Abstract

An ultramafic rock source has been suggested for many Archean gold deposits related to carbonatized komatiites. Similar gold mineralization and alteration mineralogy are known in gold-bearing carbonatized peridotites (i.e., listwaenites) from various ophiolites. Carbonatized ultramafic rocks are abundant in upper Proterozoic ophiolites in three areas (Arabia, Mali, and Morocco) that were investigated. There, the average gold contents in serpentinized mantle peridotites range between 3 to 5 ppb. Most of the gold is located in accessory magnetites (10 ppb). Magnetite crystallization and dissolution during serpentinization and shearing, followed by carbonatization of the ultramafic rocks, resulted in concentration of gold in carbonatized serpentinites. Fluid inclusions, trace elements, and isotopic investigations indicate that gold was mobilized at low temperature (150 degrees -250 degrees C), by seawater-derived heterogeneous H 2 O-CO 2 -CH 4 hydrothermal fluids during serpentinization and carbonatization.
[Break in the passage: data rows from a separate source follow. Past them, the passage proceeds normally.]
Predictions of a model fitted to DFT for known or invented materials.

Within ML-r2SCAN+rVV10, bilayer CuC3NH4Br (remark: this method failed a lab check) is found to have a separation work of 0.231 J m⁻².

| Compound | Functional | Valence-band edge of SiO<sub>2</sub> above that of FeP<sub>2</sub> [eV] |
|---|---|---|
| P4<sub>1</sub>2<sub>1</sub>2 SiO<sub>2</sub>(101) grown on Pnnm FeP<sub>2</sub>(010) | ML-r2SCAN+rVV10 with HSE06 band edges | -3.05 |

## InAs(100) with a Lu₅Si₃ overlayer
ML-DFT (r2SCAN) results
interfacial energy: -0.62 J/m2

## TaIr on AlGaSb2(110)
ML-DFT (r2SCAN) results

Gold concentration in listwaenites, which may reach economic grades of 1 to 10 ppm, are closely associated with sulfides, sulfarsenides, or arsenides, suggesting gold transport by sulfur or arsenic complexes in the hydrothermal fluids. Gold was precipitated with these minerals and with silica by an increase in pH as the acidic gold-bearing hydrothermal solutions interacted with the carbonate lenses. Thus, an upper mantle rock source is suggested for gold concentrations in ophiolite complexes.